Some days ago, there was some discussion in #lisp about how to program a random variable with nontrivial probability distribution. That is, given values x_{1},…,x_{n}, and probabilities p_{1},…,p_{n}, how to write a function that randomly returns one of those values with the corresponding probability each time it is called.

It turns out this problem has a beautiful, simple, and efficient solution called the alias method (R. A. Kronmal and A. V. Peterson. *On the alias method for generating random variables from a discrete distribution*. The American Statistician, 33:214–218, 1979.), that requires only one call to the random number generator. While I haven’t read any complete explanation of it (only the one in R. A. Kronmal, A. V. Peterson, *The alias and alias-rejection-mixture methods for generating random variables from probability distributions*. Proc. 1979 Winter Simulation Conference (ed. H.J. Highland et al.) 269–280, 1979, which isn’t complete), I think it is highly unlikely that it is different from the method I describe below.

An Common Lisp implementation can be found here.

**The alias method**

If you choose one real number between 0 and 1 at random with a uniform distribution, the probability that it lies between a and b, with

0≤a<b≤1, is b-a. So the obvious solution to our problem is to put intervals I_{i} in [0,1) of length p_{i} next to each other. Each time we want a value of our random variable, we choose a value v in [0,1) at random with a uniform distribution, and see in which interval it falls. If it falls in I_{k}, the value is x_{k}. The problem is that finding the interval is costly.
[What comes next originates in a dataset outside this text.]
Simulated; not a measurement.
{"series": "Sb on W's site in different crystals", "what_changes": "the host, in order of its band gap", "about": "These values are gathered from the members' own records, and the series may have further members that aren't given here. A pair of members is compared in the methods that have both. The methods disagree on it if two put it in opposite orders, each by more than any stated margin, and it's otherwise too close to tell if one is within that margin. Signs are counted likewise. A percentage is null where the mean size is within the margin. Agreement between methods doesn't show that they're right.", "quantities": [{"quantity": "the acceptor level, at which it turns negative, in eV above the valence-band top", "methods_and_checks": ["Each member is one guest atom in a supercell at one k-point, corrected for the cell's size, and usually by a larger cell in r²SCAN, which in narrow gaps has four. With VASP its structures were searched for in PBEsol and relaxed in r²SCAN, with rVV10 where that is named. The hybrids HSE06 and DD-RSH-CAM, in our DFT code, start from those and from each other's, and r²SCAN's levels are set against HSE06's band edges, so the three aren't independent. Spin–orbit coupling is left out. Where an element has several sites, members may be on different ones. A value that isn't settled is left out, and the members' own records have further doubts. On 104 measured levels r²SCAN was 14% of the gap off on average, which passed our mark. It missed on 3d metals on a site and in Ge. On 105 measured levels HSE06 was 13% of the gap off on average, which passed our mark. It missed on 3d metals on a site, on interstitials and in Ge. On 98 measured levels DD-RSH-CAM was 16% of the gap off on average, which passed our mark. It missed on 3d metals on a site, on interstitials, in Ge, on single acceptors, on interstitial hydrogen and on 3d metals. The tests of the method as it's run here weren't blind: the calculation, and our rules for which values count, were refined after results on those cases had been seen, though nothing was fitted to them. In earlier blind tests against measurement, all three passed our mark on hydrogen and missed it on single donors, and r²SCAN passed it on 3d metals and missed it on single acceptors. A level in the gap is never negative, so the tally of signs says nothing here."], "members": [{"member": "WSe2 (P6_3/mmc)", "r²SCAN+rVV10": 0.55, "HSE06": 0.54, "DD-RSH-CAM": 0.55}, {"member": "WS2 (P6_3/mmc)", "r²SCAN+rVV10": 0.34, "HSE06": 0.26, "DD-RSH-CAM": 0.3}], "agreement": {"margin": 0.05, "all methods": {"on_each_member's_sign": {"agree": 2, "disagree": 0}, "on_each_pair's_order": {"agree": 1, "disagree": 0}}, "HSE06 against r²SCAN+rVV10": {"on_each_member's_sign": {"agree": 2, "disagree": 0}, "on_each_pair's_order": {"agree": 1, "disagree": 0}, "mean_difference": -0.045, "mean_absolute_difference_as_percent_of_the_mean_size": 10.1, "mean_absolute_difference_in_changes_between_members_as_percent_of_their_mean_size": 33.3}, "DD-RSH-CAM against r²SCAN+rVV10": {"on_each_member's_sign": {"agree": 2, "disagree": 0}, "on_each_pair's_order": {"agree": 1, "disagree": 0}, "mean_difference": -0.02, "mean_absolute_difference_as_percent_of_the_mean_size": 4.5, "mean_absolute_difference_in_changes_between_members_as_percent_of_their_mean_size": 19.0}}}, {"quantity": "formation energy from the elements at 0 K, with the Fermi level in mid-gap, in eV", "methods_and_checks": ["The guest comes from its element at 0 K, and any atom that it replaces returns to its own, so no compound limits their chemical potentials. The Fermi level is in the middle of HSE06's gap, and each method has its own lowest charge there. The elements have r²SCAN's structures and magnetic orders in each method, but for weak moments and moves worth under 0.05 eV, and any change that r²SCAN found in a larger supercell is added in each. Unless it's noted otherwise, the r²SCAN and rev-vdW-DF2 values are VASP's, shifted by our DFT code's difference from it on single points in r²SCAN. The HSE06 value comes from the same code and supercells as its levels, with no dispersion forces. The rev-vdW-DF2 value comes from single points in VASP on r²SCAN's structures and spins, at each charge within 0.5 eV of the lowest in r²SCAN. HSE06's and rev-vdW-DF2's formation energies haven't been checked against measurements."], "members": [{"member": "WSe2 (P6_3/mmc)", "note": "HSE06's value rests on elemental W, and a hybrid is poorly suited to a metal with partly filled d bands.", "r²SCAN+rVV10": 4.43, "HSE06": 4.62, "rev-vdW-DF2": 4.18}, {"member": "WS2 (P6_3/mmc)", "note": "HSE06's value rests on elemental W, and a hybrid is poorly suited to a metal with partly filled d bands.", "r²SCAN+rVV10": 5.43, "HSE06": 5.58, "rev-vdW-DF2": 5.22}], "agreement": {"margin": 0.1, "all methods": {"on_each_member's_sign": {"agree": 2, "disagree": 0}, "on_each_pair's_order": {"agree": 1, "disagree": 0}}, "HSE06 against r²SCAN+rVV10": {"on_each_member's_sign": {"agree": 2, "disagree": 0}, "on_each_pair's_order": {"agree": 1, "disagree": 0}, "mean_difference": 0.17, "mean_absolute_difference_as_percent_of_the_mean_size": 3.4, "mean_absolute_difference_in_changes_between_members_as_percent_of_their_mean_size": 4.0}, "rev-vdW-DF2 against r²SCAN+rVV10": {"on_each_member's_sign": {"agree": 2, "disagree": 0}, "on_each_pair's_order": {"agree": 1, "disagree": 0}, "mean_difference": -0.23, "mean_absolute_difference_as_percent_of_the_mean_size": 4.7, "mean_absolute_difference_in_changes_between_members_as_percent_of_their_mean_size": 4.0}}}]}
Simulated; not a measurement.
{"formula": "Na3Bi2MnS6", "space_group": "C2/m", "property": "electric field gradients and quadrupole couplings", "method": {"name": "r²SCAN", "program": "dft", "known_error": "In our tests on 74 crystals, none a known magnet or with a U, 83 quadrupole couplings lay typically 10% from the measured ones, but small ones can be far off, and in four salts with nearly degenerate d orbitals Fe's Mössbauer splittings were mostly 1.6 to 3 times too large."}, "notes": ["The gradients are for atoms at rest. Vzz is the tensor's principal value of largest size. A coupling is the size of eQVzz/h, for the isotope's tabulated quadrupole moment Q (Stone, IAEA, INDC(NDS)-0833, 2021, and for Bi arXiv:2503.19488). A site's number counts its element's sites in the structure's order. The gradients are calculated with harder PAW data than usual, which can change the gradients at elements other than Bi by about a tenth.", "Spin–orbit coupling is left out, which can move the gradients at and beside Bi. In our tests it moved some heavy elements' by next to nothing, and Bi's in Bi₂Se₃ by over half.", "The gradients are those of the magnetic state, whose order, uneven filling of the orbitals or slight distortion can give a site a gradient or an asymmetry that the structure's symmetry forbids. Where it makes a site's atoms differ, the largest is given. An NQR line leaves out the hyperfine field of that order, which would split it.", "The remaining notes are on the crystal's structure and ground state.", "Without spin–orbit coupling, the gap in r²SCAN of a compound of Pb, Bi or Po can be far wider than the real one, as it is in PbTe and Bi₂Te₃.", "r²SCAN can choose the wrong magnetic order, or give one to a crystal that really has none."], "caution": "Some of these results are doubtful; see the notes after them.", "values": {"sites": {"Na1": {"Vzz_1e21_V_per_m2": 1.2, "asymmetry": 0.36, "isotope": "23Na", "quadrupole_coupling_size_MHz": 3.02, "highest_NQR_line_MHz": 1.54}, "Na2": {"Vzz_1e21_V_per_m2": -0.47, "asymmetry": 0.22, "isotope": "23Na", "quadrupole_coupling_size_MHz": 1.17, "highest_NQR_line_MHz": 0.591}, "Bi": {"Vzz_1e21_V_per_m2": -4.23, "asymmetry": 0.44, "Vzz_axis": "towards a neighbouring S", "isotope": "209Bi", "quadrupole_coupling_size_MHz": 43.2, "highest_NQR_line_MHz": 7.08}, "Mn": {"Vzz_1e21_V_per_m2": 3.14, "asymmetry": 0.0, "isotope": "55Mn", "quadrupole_coupling_size_MHz": 25.0, "highest_NQR_line_MHz": 7.51}, "S1": {"Vzz_1e21_V_per_m2": 4.64, "asymmetry": 0.23, "isotope": "33S", "quadrupole_coupling_size_MHz": 7.78, "highest_NQR_line_MHz": 3.92}, "S2": {"Vzz_1e21_V_per_m2": -1.99, "asymmetry": 0.81, "isotope": "33S", "quadrupole_coupling_size_MHz": 3.34, "highest_NQR_line_MHz": 1.84}}}, "structure": {"cell": {"a": 6.783, "b": 11.845, "c": 7.016, "beta": 108.84}, "sites": [["Na", "2a", 0, 0, 0], ["Na", "4g", 0, 0.3284, 0], ["Bi", "4h", 0, 0.1695, 0.5], ["Mn", "2d", 0, 0.5, 0.5], ["S", "4i", 0.2841, 0, 0.7128], ["S", "8j", 0.2324, 0.3454, 0.7312]], "relaxed_in": "r²SCAN", "starting_structure": "a calculated one from the Alexandria database"}, "ground_state": {"method": "r²SCAN", "program": "dft", "energy_above_hull_meV_per_atom": 48, "magnetic_order": "ferromagnetic", "kind_of_order_is_decided_in_this_method": false}, "notes_on_the_results": {"notes": ["By Löwdin's projections, Bi's p orbital along the axis of Vzz holds 0.72 electrons, and the two across it 0.72 each on average. These counts move charge from anions to cations, so they compare only between sites with like neighbours, and to about 0.03 electron. In our tests an imbalance of under 0.2 electron followed the gradient poorly.", "Where the asymmetry is near 1, Vzz's sign and axis say little.", "The remaining notes are on the crystal's structure and ground state.", "The magnetic order is undecided, since the lowest states are too close to rank with confidence.", "The gap depends on the order: in r²SCAN and on the same k-points, another state, with opposed spins and no net moment, has a gap that is 0.19 eV wider."]}, "run_times": {"this_property": ["r²SCAN single point with electric field gradients (12 atoms, 192 k-points, spin-polarised, 800 eV cutoff): 65 s on 16 vCPUs (Intel Xeon).", "r²SCAN single point (12 atoms, 192 k-points, spin-polarised): 41 s on 16 vCPUs (Intel Xeon).", "Together these used 28 vCPU-minutes."]}}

The fundamental idea behind the alias method is that this approach still works if each I_{i} was subdivided in nonoverlaping, not necessarily contiguous intervals J_{i}^{1}, J_{i}^{2},…,J_{i}^{ki} in [0,1) such that the sum of their lengths is p_{i}. This can be used to rearange the intervals in such a way that it is easy to know in what interval a given point lies, and to which value the interval corresponds. To do this, one divides [0,1) in n intervals L_{k} of equal length, and then packs each with at most two intervals belonging to different x_{k}. Thus, finding out in what interval a point falls amounts to finding out, first, in which L_{k} it falls, which can be obtained by division and truncation, and then finding out which one of the two possibilities that are left holds.

To get this redistribution right, pack L_{1} with an interval whose length is less or equal than 1/n, and, if necessary, take away what is needed to fill up L_{1} from one whose length is greater than 1/n. Now, filling up the rest of the L_{i} is very close to the initial problem, but with one value (and one interval) less.
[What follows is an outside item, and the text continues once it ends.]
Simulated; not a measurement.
{"formula": "Y2(SO4)3", "space_group": "R-3c", "property": "quasiparticle band gap", "method": {"name": "G₀W₀ from r²SCAN, without phonons or spin–orbit coupling, but for the values that name the coupling", "program": "dft", "known_error": "In our tests on 11 crystals to which it gave over 7 eV, G₀W₀ from r²SCAN missed the measured band gap by 0.45 eV on average and by up to 0.9, and was too wide in all five oxides and too narrow in three of four fluorides."}, "notes": ["For the gap with spin–orbit coupling, each band edge is moved as the coupling moves it in r²SCAN.", "Excitons absorb light below this gap: by some tens of meV in a covalent semiconductor, by up to several tenths of an eV in an oxide, and by 1 to 4 eV where molecular ions or separate groups, such as NO₂⁻ or VO₄³⁻, hold them.", "The DFT code gives the quasiparticle levels, and our own scripts extrapolate them in plane waves and k-points and interpolate them onto a denser mesh of k-points.", "Coordinates of k are in the reciprocal axes of the conventional cell."], "caution": "Some of these results are doubtful; see the notes after them.", "structure": {"cell": {"a": 9.215, "c": 23.733}, "sites": [["Y", "12c", 0, 0, 0.1433], ["S", "18e", 0.2844, 0, 0.25], ["O", "36f", 0.0278, 0.207, 0.2], ["O", "36f", 0.0308, 0.2158, 0.908]], "relaxed_in": "r²SCAN", "starting_structure": "a calculated one from the Materials Cloud three-dimensional crystals database, as copied in the data set Massive Atomic Diversity"}, "values": {"band_gap_eV": 9.43, "gap_type": "direct, or nearly so", "valence_top_at": "Γ", "conduction_bottom_at": "Γ", "least_direct_gap_eV": 9.43, "numerical_error_eV": 0.11, "quasiparticle_weight_at_valence_top": 0.8, "quasiparticle_weight_at_conduction_bottom": 0.88, "gap_between_the_same_states_in_r²SCAN_eV": 6.71, "gap_between_the_same_states_with_bare_exchange_eV": 15.8, "band_gap_with_spin_orbit_eV": 9.42, "least_direct_gap_with_spin_orbit_eV": 9.42}, "ground_state": {"method": "r²SCAN", "program": "dft", "energy_above_hull_meV_per_atom": 0, "band_gap_eV": 6.58, "magnetic_order": "none"}, "notes_on_the_results": {"notes": ["Those differ slightly, which adds to the error of any difference between the runs, and can by itself fail a check.", "Other k-points, in another valley or along a flat band, lie so near an edge in energy that whether the gap is direct is too close to tell. Taken at face value, the valence band is 0.04 eV lower at the zone-boundary point k = (0, 0.5, 1) than at Γ.", "In r²SCAN the conduction-band bottom is at a point near k = (0.22, 0.22, 0), where G₀W₀'s band is too near its own bottom to tell which is lower.", "In r²SCAN, G₀W₀'s two edge states lie 0.13 eV farther apart than r²SCAN's own band edges.", "On 8 k-points, with the screening and the empty bands cut off at 100 eV, G₀W₀'s gap is an unconverged 8.68 eV. Extrapolating the mesh, from 4 and 8 points, changes that by +0.01 eV. Extrapolating the basis, by runs with harder PAW files and cutoffs of up to 260 eV on a coarser mesh, and by a remainder that is fitted to higher cutoffs in small cells, changes it by +0.74 eV. The numerical error is about ±0.11 eV, mostly from the basis.", "Leaving out phonons usually makes so wide a gap wider than the real one, but G₀W₀ itself can fall short here, and the two errors then partly cancel: against measured gaps with the phonons' narrowing removed, G₀W₀ from r²SCAN was 0.3 eV too narrow in MgO and 0.9 in LiF.", "Spin–orbit coupling changes r²SCAN's gap by under 0.02 eV."]}, "run_times": {"this_property": ["G₀W₀@r²SCAN quasiparticle energies with their ground state, 2 runs (34 atoms, 1,433 bands, 100 eV screening cutoff): 58 s (1 k-point) and 67 s (4 k-points) on 4 vCPUs (Intel Xeon).", "G₀W₀@r²SCAN quasiparticle energies with their ground state (34 atoms, 2×2×2 k-mesh, 1,433 bands, 100 eV screening cutoff): 48 s on 16 vCPUs (Intel Xeon).", "G₀W₀@r²SCAN quasiparticle energies with their ground state, 2 runs (34 atoms, 1 k-point): 2.0 min (1,533 bands, 105 eV screening cutoff) and 5.7 min (2,912 bands, 165 eV screening cutoff) on 16 vCPUs (Intel Xeon).", "G₀W₀@r²SCAN quasiparticle energies with their ground state (34 atoms, 1 k-point, 5,651 bands, 260 eV screening cutoff): 28 min on 60 vCPUs (Intel Xeon).", "r²SCAN+SOC single point with band energies (34 atoms, 16 k-points, with a search for the band edges over many further k-points): 28 s on 16 vCPUs (Intel Xeon).", "r²SCAN single point with band energies (34 atoms, 16 k-points, bands at 3 k-points): 24 s on 4 vCPUs (Intel Xeon).", "Together these used 31 vCPU-hours."]}}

#1 by Jens Axel Søgaard on April 17, 2006 - 7:42 pm

An interesting problem. Is this alias method the same as the alias method in “The Art of Computer Programming” by Knuth vol 2 section 3.2.1 ? It seems to solve the same problem, but is attributed to A.J.Walker (1977).
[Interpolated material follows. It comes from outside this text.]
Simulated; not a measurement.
{"formula": "Tl2Ag2SnTe4", "space_group": "Fmm2", "property": "relaxed structure and formation energy", "method": {"name": "r²SCAN+rVV10", "program": "our DFT code"}, "notes": ["A learned potential took the relaxation's first steps, and DFT finished it. No distortion of lower symmetry was looked for, except any that an order of spins or orbitals brings, so the crystal may be unstable against one.", "The values with spin–orbit coupling rest on a further run, with no atom moved. All the others leave it out. In our tests on six compounds, our DFT code and VASP differed by 0.01 eV per atom on average in the coupling's effect on the formation energy.", "The hull is built from a list of measured and predicted phases of these elements, in the same method. Most of those were relaxed by a learned potential and then loosely by DFT, which in a few left the potential's cell as it was.", "In our tests the cohesive energies of 22 transition metals missed by 0.4 eV per atom on average, and a compound carries its elements' errors in proportion.", "Without spin–orbit coupling, which lowers free atoms of Tl, Pb, Bi and Po, the cohesive energy is too high.", "A label such as Te1 counts that element's sites, in the structure's order.", "The formation energy is relative to hcp Tl, fcc Ag, grey Sn and trigonal Te.", "Our list of phases has no other structure of this formula, so none was compared.", "r²SCAN+rVV10 puts Cu's and Ag's filled d levels too high, so such a compound's gap is typically 0.6 to 1.1 eV too narrow, and can close."], "caution": "Some of these results are doubtful; see the notes after them.", "values": {"formation_energy_eV_per_atom": -0.238, "energy_above_hull_meV_per_atom": 5, "cohesive_energy_eV_per_atom": 2.96, "band_gap_eV": 0.51, "gap_is_direct": false, "least_direct_gap_eV": 0.74, "density_g_per_cm3": 7.54, "volume_Å3_per_atom": 30.67, "magnetic_order": "none", "formation_energy_with_spin_orbit_eV_per_atom": -0.205, "band_gap_with_spin_orbit_eV": 0.42, "least_direct_gap_with_spin_orbit_eV": 0.58, "dimensions_of_bonding": 3, "is_polar": true, "nearest_neighbours_Å": {"Ag–Te": 2.76, "Sn–Te": 2.77, "Tl–Ag": 3.49}, "neighbours": {"Tl": "2 Ag at 3.49 Å, 6 Te (2 at 3.60, 2 at 3.61 and 2 at 3.64 Å) and 2 Tl at 3.75 Å [2 more Te at 3.84 Å]", "Ag": "4 Te (1 at 2.76, 1 at 2.84 and 2 at 2.92 Å), 1 Ag at 2.82 Å, 1 Sn at 3.45 Å and 2 Tl at 3.49 Å", "Sn": "4 Te (2 at 2.77 and 2 at 2.79 Å) [SnTe₄ tetrahedron, angles 101 to 113°]", "Te1": "2 Ag at 2.76 and 2.84 Å, 1 Sn at 2.77 Å and 4 Tl (2 at 3.61 and 2 at 3.64 Å)", "Te2": "1 Sn at 2.79 Å, 2 Ag at 2.92 Å and 2 Tl at 3.60 Å"}, "lowest_mixture_of_other_formulas": [{"formula": "Tl2SnTe3", "space_group": "Pnma", "share_of_atoms": 0.5, "formation_energy_eV_per_atom": -0.316, "structure_is_from": "the Materials Project"}, {"formula": "Tl4Ag18Te11", "space_group": "I4mm", "share_of_atoms": 0.367, "formation_energy_eV_per_atom": -0.154, "structure_is_from": "the Materials Project"}, {"formula": "AgSnTe2", "space_group": "R-3m", "share_of_atoms": 0.089, "formation_energy_eV_per_atom": -0.208, "structure_is_by_analogy": true}, {"formula": "Tl2SnTe5", "space_group": "I4/mcm", "share_of_atoms": 0.044, "formation_energy_eV_per_atom": -0.237, "structure_is_from": "the Materials Project"}], "energy_above_that_mixture_meV_per_atom": 5}, "structure": {"cell": {"a": 11.859, "b": 12.409, "c": 7.504}, "sites": [["Tl", "8b", 0.25, 0.25, 0], ["Ag", "8c", 0, 0.1136, 0.099], ["Sn", "4a", 0, 0, 0.5185], ["Te", "8c", 0, 0.1759, 0.7465], ["Te", "8d", 0.1819, 0, 0.2827]], "relaxed_in": "r²SCAN+rVV10", "before_relaxation": {"source": "a calculated one, made by putting other elements into a structure from the Materials Project or the Crystallography Open Database and relaxing it with the learned potential PET-OMat", "space_group": "Fmm2", "cell": {"a": 12.224, "b": 12.587, "c": 7.641}, "sites": [["Tl", "8b", 0.25, 0.25, 0], ["Ag", "8c", 0, 0.1136, 0.1053], ["Sn", "4a", 0, 0, 0.5308], ["Te", "8c", 0, 0.1772, 0.7548], ["Te", "8d", 0.1756, 0, 0.2911]]}}, "notes_on_the_results": {"notes": ["With a gap as narrow as this crystal's, r²SCAN+rVV10 can put the wrong valley lowest, as it does in Ge.", "Through its 6 Te, Tl shares edges with 4 Tl, 4 Ag and 2 Sn, and corners with 6 Tl (Tl–Te–Tl 119 to 151°), 4 Ag and 2 Sn. Through its 4 Te, Ag shares edges with 4 Tl, 1 Ag and 1 Sn, and corners with 4 Tl, 2 Ag (Ag–Te–Ag 129°) and 2 Sn. Through its 4 Te, Sn shares edges with 4 Tl and 2 Ag, and corners with 4 Tl and 4 Ag.", "No moments survive from a start with parallel spins.", "The band gap is indirect, from the zone-boundary point k = (1, 1, 0) to a point near k = (1, 0, 0.24). The least direct gap lies at a point near k = (0, 0, 0.86). Here k is in the reciprocal axes of the conventional cell.", "Spin–orbit coupling changes the gap by at most a third, and on average narrows the direct gaps by under a third of the least one, so the bands are taken not to be inverted by it."], "on_the_method": {"known_error": "On compounds with a large volume per atom in our tests, it missed measured formation enthalpies by 0.06 eV per atom and volumes by 1.7% on average. Its competing phases and elements may have used any of our builds. Put on one zero, their energies agreed within 0.13 meV per atom in nine of ten, but about one magnetic run in fifty ended in another state."}}, "run_times": {"relaxation_and_ground_state": ["Our DFT code, r²SCAN+rVV10 single point, 3 runs (9 atoms): from 21 s (45 k-points) to 58 s (6×6×6 k-mesh) on 4 vCPUs (Intel Xeon), summing to 2.0 min.", "Our DFT code, r²SCAN+rVV10 relaxation, 2 runs (9 atoms): 21 s (189 k-points, 2 steps) and 22 s (4×4×4 k-mesh, 7 steps) on 16 vCPUs (Intel Xeon).", "Our DFT code, r²SCAN+rVV10 single point with band energies (9 atoms, 105 k-points, bands at 97 k-points): 17 s on 16 vCPUs (Intel Xeon).", "Our DFT code, r²SCAN+rVV10 single point with band energies, 3 runs (9 atoms, 105 k-points): from 28 s (bands at 10 k-points) to 41 s (bands at 20 k-points) on 4 vCPUs (Intel Xeon), summing to 1.8 min.", "Our DFT code, r²SCAN+rVV10+SOC single point with band energies, 2 runs (9 atoms, 45 k-points): 21 s (bands at 12 k-points) and 30 s (with a search for the band edges over many further k-points) on 16 vCPUs (Intel Xeon).", "Together these used 45 vCPU-minutes."]}}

A Scheme implementation can be found at the bottom of

#2 by Jens Axel Søgaard on April 17, 2006 - 7:43 pm

The link disappeared:

http://cvs.sourceforge.net/viewcvs.py/schematics/schemathics/random.ss?rev=1.5&view=auto

#3 by prxq on April 17, 2006 - 10:55 pm

In the second reference I gave above, the authors say that their version is a slight modification of the alias method by Walker. Not having the Knuth at hand, I can’t really say.

#4 by Jens Axel Søgaard on April 17, 2006 - 11:31 pm

Based on the title “On the alias method…” I think you are right it is a refinement of the Walker method. I was unable to find an online copy, so I hope my local library can get it for me.